New York Notebook
Dare to Dream
A year ago Karole Armitage transformed the Joyce stage into a hushed winter landscape with Ligeti Essays, the second chapter in her hypnotic Dream Trilogy. This season Armitage Gone! Dance concludes the three-part series with Patterns in a Chromatic Field. Inspired by Morton Feldman’s minimalist score, Patterns wends its way through what Armitage calls “a dream-like world of inconclusive interactions and disappearing relationships.” It takes shape on the strikingly varied bodies of her seven-member troupe.
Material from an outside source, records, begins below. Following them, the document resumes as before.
Relaxed structures from a DFT study of As on Se's site in Zn4SeS3 (P-43m)

They can include metastable forms and reference structures, such as a clean host or a free molecule. Learned potentials proposed many of the starting structures, and made any amorphous part.

A periodic cell (AsS18Se5Zn24, charge +5), relaxed in DD-RSH-CAM:
48
Lattice="-5.4591 -5.4591 5.4591 -5.4591 5.4591 5.4591 -5.4591 0 -10.9182" pbc="T T T"
As -6.555 1.069 -9.802
Zn -9.758 -1.721 -6.571
Zn -6.881 1.413 -6.577
S -8.065 -2.741 -5.494
Se -5.418 -0.043 -5.494
S -8.261 2.79 -5.414
Zn -12.281 -1.131 -4.07
Zn -6.727 -1.404 -4.03
Zn -9.494 1.366 -4.029
Zn -8.992 -3.83 -3.766
S -11.04 -2.926 -2.925
S -2.744 -0.081 -2.797
S -8.132 -0.03 -2.803
S -5.432 2.645 -2.803
S -13.645 0.068 -2.693
S -10.85 2.708 -2.716
Zn -4.088 -1.417 -1.452
Zn -6.853 1.413 -1.452
Zn -12.184 1.341 -1.381
Zn -9.468 4.05 -1.395
Zn -9.115 -1.166 -1.122
Se -5.461 -0.017 -0.087
S -8.182 2.684 -0.06
S -8.084 -2.833 0.002
Se -10.875 -0.083 -0.012
Zn -9.504 -4.103 1.329
Zn -6.797 -1.404 1.325
Zn -9.486 1.399 1.344
Zn -6.9 4.011 1.307
Zn -12.267 -1.442 1.385
Zn -4.347 1.414 1.382
S -5.373 -2.75 2.649
S -8.106 -0.017 2.643
S -2.573 0.145 2.553
S -10.872 2.658 2.712
S -13.54 -0.076 2.773
S -5.522 2.789 2.762
Zn -7.108 -3.844 3.567
Zn -9.76 -1.15 3.66
Zn -6.889 1.377 4.016
Zn -12.177 1.333 4.096
Se -5.398 0.063 5.387
S -8.204 2.71 5.385
Se -10.833 -0.124 5.474
S -7.964 -2.925 5.601
Zn -9.486 1.338 6.758
Zn -7.085 3.605 7.082
Zn -9.322 -1.578 9.291

A periodic cell (AsS18Se5Zn24, charge +4, net moment 1 μB), relaxed in DD-RSH-CAM:
48
Lattice="-5.4591 -5.4591 5.4591 -5.4591 5.4591 5.4591 -5.4591 0 -10.9182" pbc="T T T"
Zn -9.616 -1.491 -6.715
Zn -7.001 1.258 -6.684
S -8.093 -2.723 -5.491
Se -5.421 -0.022 -5.492
S -8.231 2.753 -5.426
Zn -6.743 -1.398 -4.052
Zn -9.553 1.395 -4.047
Zn -8.964 -3.853 -3.782
S -11.08 -3.089 -2.974
S -2.767 -0.093 -2.812
S -8.128 0.019 -2.822
S -10.893 2.789 -2.768
S -13.669 0.055 -2.668
Zn -6.846 1.442 -1.453
Zn -4.092 -1.422 -1.41
Zn -12.204 1.41 -1.417
Zn -9.496 4.048 -1.397
Zn -9.11 -1.115 -1.135
Se -5.476 0.011 -0.084
S -8.182 2.706 -0.054
S -8.104 -2.802 -0.008
Se -10.887 -0.031 -0.033
Zn -9.518 -4.086 1.324
Zn -12.251 -1.443 1.349
Zn -6.794 -1.392 1.336
Zn -6.873 4.012 1.315
Zn -9.489 1.423 1.358
Zn -4.282 1.264 1.527
Zn -1.634 -1.54 1.628
S -10.872 -2.776 2.668
S -5.391 -2.724 2.679
S -8.094 0.026 2.66
S -10.885 2.681 2.722
S -13.517 -0.095 2.78
S -5.522 2.767 2.765
S -2.882 -0.047 2.852
Zn -7.108 -3.853 3.531
Zn -9.736 -1.12 3.694
Zn -3.876 3.858 3.856
Zn -12.183 1.347 4.104
Zn -6.874 1.401 4.095
S -8.164 2.784 5.44
Se -10.82 -0.078 5.505
Se -5.491 0.004 5.489
S -7.99 -3.062 5.626
As -6.311 -4.37 6.267
Zn -9.464 1.406 6.795
Zn -6.897 -1.249 6.895

A periodic cell (AsS18Se5Zn24, charge +3), relaxed in DD-RSH-CAM:
48
Lattice="-5.4591 -5.4591 5.4591 -5.4591 5.4591 5.4591 -5.4591 0 -10.9182" pbc="T T T"
Zn -9.661 -1.521 -6.651
Zn -6.986 1.249 -6.748
S -8.073 -2.733 -5.48
Se -5.401 0.002 -5.485
S -8.218 2.736 -5.434
Zn -6.738 -1.388 -4.062
Zn -9.593 1.413 -4.056
Zn -8.983 -3.9 -3.82
S -11.106 -3.221 -3.098
S -8.143 0.03 -2.832
S -2.694 -0.049 -2.765
S -10.944 2.847 -2.821
S -13.664 0.025 -2.667
Zn -12.206 1.438 -1.469
Zn -6.843 1.441 -1.459
Zn -4.044 -1.409 -1.389
Zn -9.52 4.037 -1.416
Zn -9.128 -1.138 -1.17
Se -10.885 -0.022 -0.064
Se -5.476 0.019 -0.082
S -8.185 2.711 -0.054
S -8.104 -2.813 -0.038
Zn -12.242 -1.444 1.335
Zn -6.821 -1.381 1.31
Zn -6.873 4.017 1.33
Zn -9.468 -4.091 1.362
Zn -9.49 1.408 1.365
Zn -1.606 -1.264 1.559
Zn -4.264 1.25 1.569
S -5.354 -2.65 2.599
S -10.864 -2.771 2.659
S -8.109 0.014 2.675
S -10.86 2.704 2.728
S -13.5 -0.106 2.782
S -5.539 2.759 2.789
S -2.983 -0.062 2.975
Zn -6.808 -3.959 3.625
Zn -9.643 -1.231 3.778
Zn -3.897 3.862 3.883
Zn -12.148 1.331 4.092
Zn -6.88 1.391 4.126
Se -10.784 -0.089 5.51
S -8.124 2.812 5.475
S -8.085 -3.125 5.632
Se -5.56 -0.038 5.555
As -6.286 -4.502 6.048
Zn -9.416 1.426 6.799
Zn -6.982 -1.381 6.873

A periodic cell (AsS18Se5Zn24, charge +2, net moment 1 μB), relaxed in DD-RSH-CAM:
48
Lattice="-5.4591 -5.4591 5.4591 -5.4591 5.4591 5.4591 -5.4591 0 -10.9182" pbc="T T T"
Zn -6.971 1.279 -6.873
Zn -9.635 -1.469 -6.74
S -7.988 -2.627 -5.557
Se -5.4 0.064 -5.526
S -8.16 2.737 -5.464
Se -10.976 -0.027 -5.374
As -11.151 -4.873 -4.824
Zn -8.913 -4.186 -4.255
Zn -6.721 -1.331 -4.072
Zn -9.539 1.418 -4.088
S -11.11 -3.265 -3.219
S -8.131 0.049 -2.809
S -10.881 2.858 -2.844
S -13.618 0.027 -2.69
S -2.755 -0.034 -2.701
Zn -14.796 -1.547 -1.552
Zn -12.175 1.464 -1.508
Zn -6.762 -4.037 -1.39
Zn -4.092 -1.402 -1.361
Zn -6.829 1.439 -1.405
Zn -9.481 4.081 -1.419
Zn -9.141 -1.155 -1.18
Se -10.89 -0.009 -0.075
S -8.118 -2.767 0.028
Se -5.517 -0.022 0.017
S -8.187 2.735 -0.019
Zn -9.496 -4.067 1.402
Zn -12.207 -1.452 1.37
Zn -9.493 1.399 1.385
Zn -4.22 1.406 1.447
Zn -6.887 4.077 1.387
Zn -6.827 -1.427 1.48
Zn -1.631 -1.362 1.516
S -10.87 -2.749 2.718
S -8.176 0.012 2.738
S -10.879 2.734 2.709
S -5.493 -2.82 2.832
S -13.468 -0.066 2.764
S -2.975 -0.023 2.82
S -5.541 2.793 2.829
Zn -7.109 -3.955 4.023
Zn -9.577 -1.325 4.02
Zn -6.897 1.382 4.135
S -8.38 -2.712 5.479
Se -10.912 0.009 5.505
S -8.22 2.747 5.504
Zn -6.984 -1.432 6.803
Zn -9.536 1.395 6.892

A periodic cell (AsS18Se5Zn24, charge +1, net moment 2 μB), relaxed in DD-RSH-CAM:
48
Lattice="-5.4591 -5.4591 5.4591 -5.4591 5.4591 5.4591 -5.4591 0 -10.9182" pbc="T T T"
Zn -6.837 1.377 -6.851
S -8.168 -2.729 -5.5
Se -10.914 0.024 -5.46
Se -5.444 -0.019 -5.464
S -8.148 2.73 -5.471
Zn -12.281 -1.4 -4.093
Zn -6.852 -1.389 -4.057
Zn -9.507 1.419 -4.075
Zn -9.358 -3.966 -3.976
S -10.914 -2.763 -2.763
S -13.578 0.025 -2.78
S -10.921 2.797 -2.793
S -8.201 -0.001 -2.745
S -2.75 -0.024 -2.726
S -5.447 2.72 -2.715
Zn -14.826 -1.378 -1.452
Zn -6.853 -4.055 -1.399
Zn -9.507 -1.407 -1.406
Zn -4.104 -1.407 -1.395
Zn -12.267 1.419 -1.438
Zn -6.865 1.387 -1.399
Zn -9.512 4.048 -1.395
S -8.188 -2.741 0
Se -10.91 0.001 -0.027
Se -5.471 -0.004 0.02
S -8.182 2.729 0
Zn -9.531 -4.057 1.391
Zn -12.271 -1.413 1.387
Zn -6.869 -1.411 1.41
Zn -9.511 1.39 1.391
Zn -4.111 1.414 1.428
Zn -6.855 4.056 1.395
Zn -1.556 -1.376 1.456
S -13.628 -0.031 2.717
S -8.177 0.007 2.739
S -10.926 2.718 2.714
S -5.469 -2.779 2.767
S -2.792 0.027 2.777
S -5.452 2.785 2.778
Zn -7.029 -3.977 4.001
Zn -9.529 -1.376 4.053
Zn -4.1 -1.401 4.082
Zn -6.86 1.416 4.067
As -5.45 5.375 5.437
S -8.225 -2.719 5.494
Se -10.933 -0.001 5.457
S -8.22 2.736 5.461
Zn -9.531 1.378 6.852

A periodic cell (AsS18Se5Zn24, net moment 1 μB), relaxed in DD-RSH-CAM:
48
Lattice="-5.4591 -5.4591 5.4591 -5.4591 5.4591 5.4591 -5.4591 0 -10.9182" pbc="T T T"
Zn -6.867 1.425 -6.854
Se -5.487 -0.009 -5.475
S -8.2 2.767 -5.473
S -8.207 -2.766 -5.448
Zn -12.282 -1.426 -4.089
Zn -6.875 -1.408 -4.066
Zn -9.519 1.424 -4.075
Zn -9.466 -4.148 -3.984
S -13.569 0.033 -2.795
S -2.798 -0.037 -2.803
S -10.924 2.782 -2.768
S -10.898 -2.746 -2.734
S -5.464 -2.731 -2.737
S -8.194 0.01 -2.745
Zn -6.827 -4.047 -1.366
Zn -9.515 -1.391 -1.408
Zn -4.078 -1.401 -1.401
Zn -12.296 1.429 -1.413
Zn -6.856 1.392 -1.404
Zn -9.519 4.055 -1.39
S -8.187 -2.718 0.002
As -16.346 0.009 -0.013
Se -10.913 0.01 -0.013
Se -5.467 -0.004 0.009
S -8.186 2.718 -0.004
Zn -9.554 -4.049 1.361
Zn -12.302 -1.398 1.391
Zn -6.855 -1.405 1.42
Zn -9.517 1.395 1.4
Zn -4.082 1.418 1.399
Zn -6.851 4.053 1.383
Zn -1.475 -1.293 1.451
S -10.914 -2.729 2.731
S -8.181 0.009 2.738
S -5.453 2.757 2.739
S -5.477 -2.775 2.756
S -13.579 -0.032 2.796
S -2.803 0.036 2.792
Zn -6.944 -4.157 4.007
Zn -9.507 -1.402 4.06
Zn -4.09 -1.429 4.088
Zn -6.849 1.42 4.065
S -8.179 -2.755 5.446
Se -10.89 0 5.471
Se -5.456 0.013 5.457
S -8.171 2.77 5.461
Zn -9.5 1.42 6.854
Zn -9.461 -1.307 9.45

A periodic cell (AsS18Se5Zn24, charge -1), relaxed in DD-RSH-CAM:
48
Lattice="-5.4591 -5.4591 5.4591 -5.4591 5.4591 5.4591 -5.4591 0 -10.9182" pbc="T T T"
Zn -6.856 1.395 -6.887
Se -5.451 0.005 -5.474
S -8.167 2.708 -5.468
S -8.171 -2.709 -5.446
Zn -9.564 -4.095 -4.105
Zn -6.848 -1.384 -4.067
Zn -9.526 1.416 -4.07
S -2.745 0.012 -2.751
S -10.904 -2.707 -2.716
S -5.455 -2.722 -2.727
S -13.634 -0.015 -2.742
S -8.186 0.011 -2.733
S -10.924 2.707 -2.71
Zn -6.854 -4.056 -1.392
Zn -9.525 -1.379 -1.398
Zn -4.035 -1.398 -1.4
Zn -12.339 1.395 -1.396
Zn -6.853 1.404 -1.402
Zn -9.519 4.058 -1.421
S -8.187 -2.713 -0.003
Se -10.925 0.006 0.011
Se -5.45 0.005 -0.016
S -8.188 2.73 -0.003
Zn -9.521 -4.054 1.387
Zn -12.341 -1.396 1.396
Zn -6.85 -1.38 1.393
Zn -9.522 1.404 1.398
Zn -4.037 1.397 1.391
Zn -6.858 4.058 1.417
S -10.921 -2.722 2.722
S -5.472 -2.707 2.712
S -13.632 0.012 2.746
S -8.19 0.01 2.728
S -2.743 -0.014 2.737
S -5.451 2.708 2.706
Zn -6.814 -4.096 4.101
Zn -9.529 -1.384 4.062
Zn -4.061 -1.408 4.062
Zn -6.851 1.416 4.065
Zn -4.102 4.095 4.101
S -8.205 -2.708 5.441
Se -10.925 0.004 5.47
Se -5.46 -0.001 5.457
S -8.209 2.707 5.465
As -5.458 5.457 5.457
Zn -6.815 4.096 6.814
Zn -6.856 -1.408 6.853
Zn -9.522 1.395 6.884

A periodic cell (AsS18Se5Zn24, net moment 1 μB), relaxed in DD-RSH-CAM:
48
Lattice="-5.4591 -5.4591 5.4591 -5.4591 5.4591 5.4591 -5.4591 0 -10.9182" pbc="T T T"
Zn -6.855 1.42 -6.861
Zn -9.537 -1.426 -6.828
S -8.185 -2.747 -5.453
Se -5.474 -0.007 -5.478
S -8.184 2.757 -5.477
Zn -12.28 -1.42 -4.075
Zn -6.867 -1.397 -4.066
Zn -9.512 1.426 -4.084
Zn -9.483 -4.109 -4.003
S -13.578 0.023 -2.779
S -2.787 -0.034 -2.784
S -10.92 2.8 -2.795
S -10.893 -2.725 -2.718
S -5.469 -2.733 -2.739
S -8.191 0.016 -2.744
Zn -6.837 -4.05 -1.374
Zn -9.509 -1.381 -1.4
Zn -4.086 -1.405 -1.406
Zn -12.294 1.441 -1.428
Zn -6.855 1.393 -1.401
Zn -9.511 4.065 -1.403
S -8.184 -2.719 0.006
As -16.3 0.007 -0.007
Se -10.914 0.025 -0.017
Se -5.47 -0.016 0.013
S -8.189 2.721 -0.009
Zn -9.546 -4.051 1.367
Zn -12.303 -1.39 1.386
Zn -6.853 -1.42 1.432
Zn -1.499 -1.313 1.409
Zn -9.514 1.399 1.401
Zn -4.085 1.409 1.399
Zn -6.855 4.051 1.386
S -10.914 -2.729 2.728
S -8.181 0.003 2.738
S -5.461 2.74 2.723
S -5.475 -2.792 2.784
S -13.591 -0.015 2.774
S -2.788 0.027 2.775
Zn -6.967 -4.146 4.046
Zn -9.517 -1.397 4.06
Zn -6.849 1.413 4.06
S -8.192 -2.74 5.461
Se -10.899 0.002 5.473
Se -5.455 0.01 5.455
S -8.194 2.749 5.452
Zn -9.506 1.404 6.867
Zn -9.479 -1.339 9.458

A periodic cell (AsS18Se5Zn24, charge +1), relaxed in DD-RSH-CAM:
48
Lattice="-5.4591 -5.4591 5.4591 -5.4591 5.4591 5.4591 -5.4591 0 -10.9182" pbc="T T T"
Zn -6.942 -1.35 -9.408
Zn -6.933 1.267 -6.948
S -8.031 -2.667 -5.532
Se -5.412 0.054 -5.522
S -8.148 2.704 -5.488
Se -10.974 -0.033 -5.39
As -11.175 -4.991 -4.979
Zn -9.013 -4.243 -4.236
Zn -6.739 -1.36 -4.09
Zn -9.54 1.404 -4.091
S -11.137 -3.318 -3.319
S -8.121 0.043 -2.81
S -10.866 2.762 -2.767
S -13.615 0.005 -2.72
S -2.739 0.006 -2.694
Zn -14.815 -1.495 -1.499
Zn -12.218 1.42 -1.474
Zn -6.771 -4.026 -1.393
Zn -4.046 -1.383 -1.351
Zn -6.822 1.445 -1.405
Zn -9.486 4.062 -1.411
Zn -9.16 -1.14 -1.186
S -8.139 -2.755 0.016
Se -10.899 -0.014 -0.037
Se -5.502 0 0.009
S -8.168 2.742 -0.002
Zn -9.495 -4.073 1.411
Zn -12.24 -1.469 1.368
Zn -9.498 1.423 1.394
Zn -4.173 1.421 1.447
Zn -6.883 4.099 1.415
Zn -6.834 -1.402 1.458
S -10.88 -2.742 2.711
S -8.18 0.035 2.727
S -10.872 2.756 2.725
S -5.506 -2.776 2.764
S -13.467 -0.079 2.782
S -2.949 -0.057 2.797
S -5.521 2.806 2.835
Zn -9.588 -1.307 4.009
Zn -6.973 -3.994 4.122
Zn -4.172 -1.481 4.142
Zn -6.89 1.396 4.135
S -8.412 -2.69 5.43
Se -10.922 0.025 5.501
S -8.185 2.754 5.519
Zn -6.975 -1.485 6.77
Zn -9.531 1.419 6.887

A periodic cell (AsS18Se5Zn24, charge +2, net moment 3 μB), relaxed in DD-RSH-CAM:
48
Lattice="-5.4591 -5.4591 5.4591 -5.4591 5.4591 5.4591 -5.4591 0 -10.9182" pbc="T T T"
Zn -6.848 1.375 -6.836
S -8.196 -2.736 -5.496
Se -5.47 -0.014 -5.464
S -8.19 2.729 -5.445
Zn -6.853 -1.398 -4.053
Zn -9.522 1.366 -4.067
Zn -9.337 -3.88 -3.881
S -10.945 -2.738 -2.732
S -8.205 -0.018 -2.746
S -2.74 -0.03 -2.734
S -10.906 2.729 -2.743
S -5.473 2.705 -2.733
Zn -6.848 -4.067 -1.398
Zn -9.503 -1.4 -1.384
Zn -4.12 -1.404 -1.418
Zn -12.292 1.375 -1.391
Zn -6.881 1.383 -1.409
Zn -9.523 4.06 -1.376
S -8.203 -2.771 -0.01
Se -10.912 -0.009 -0.008
Se -5.48 -0.018 -0.007
S -8.203 2.716 -0.013
Zn -9.55 -4.068 1.385
Zn -12.282 -1.398 1.399
Zn -6.896 -1.405 1.365
Zn -9.512 1.384 1.397
Zn -4.109 1.379 1.37
Zn -6.88 4.054 1.357
Zn -1.604 -1.59 1.583
S -5.451 -2.732 2.719
S -13.657 -0.025 2.72
S -8.192 -0.027 2.731
S -2.753 0.019 2.726
S -10.933 2.704 2.709
S -5.488 2.736 2.726
Zn -7.066 -3.874 3.86
Zn -9.549 -1.404 4.034
Zn -6.88 1.372 4.045
Zn -4.094 -1.385 4.073
As -5.471 -5.451 5.448
Se -10.929 -0.023 5.449
Se -5.474 0.01 5.446
S -8.206 2.736 5.431
S -8.201 -2.73 5.479
Zn -6.841 -1.386 6.832
Zn -9.555 1.381 6.815
S -8.192 0.023 8.165
Zn -9.329 -1.59 9.319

An imaginative force in contemporary ballet, Armitage established her company in 2005, upon return from almost two decades of dancemaking in Europe. New York is glad to have her back. Jan. 22–27. www.joyce.org.
—Siobhan Burke
Dance in Dumbo
Presenting three dance festivals in four months may seem like a challenge, but Young Soon Kim, artistic director of White Wave Young Soon Kim Dance Company, embraces the task. Since 2001, White Wave has welcomed nearly 700 companies to their home on the DUMBO waterfront, creating a haven for fresh, fearless contemporary dance. This month, their Cool New York DANCE Festival offers 19 performances by over 60 ensembles, including Amos Pinhasi, Terry Dean Bartlett, and Yoshiko Chuma & The School of Hard Knocks. All come together through Kim’s ongoing search for unbridled creativity, brazen curiosity, and dance that does away with boundaries. Jan. 23–Feb. 3, John Ryan Theater in Brooklyn. See www.whitewavedance.com.
—S.B.
Samba from the Second City
Deeply rooted in the Latino experience, Luna Negra Dance Theater moves to a Latin beat. Led by Cuban-born Eduardo Vilaro, this Chicago-based group showcases contemporary works by both proven masters and fledgling Latino choreographers. In its NYC debut at the New Victory Theater Jan. 25–Feb. 3, it performs three works: Vilaro’s Quinceanera, about the traditional coming of age parties given for 15-year-old Latinas; Michelle Manzanales’ Sugar in the Raw, a driving vision of human relationships set to music by Gustavo Santaolalla (who scored the film Babel), and Pedro Ruiz’s lushly balletic Sonetos de Amor. See www.NewVictory.org or www.lunanegra.org.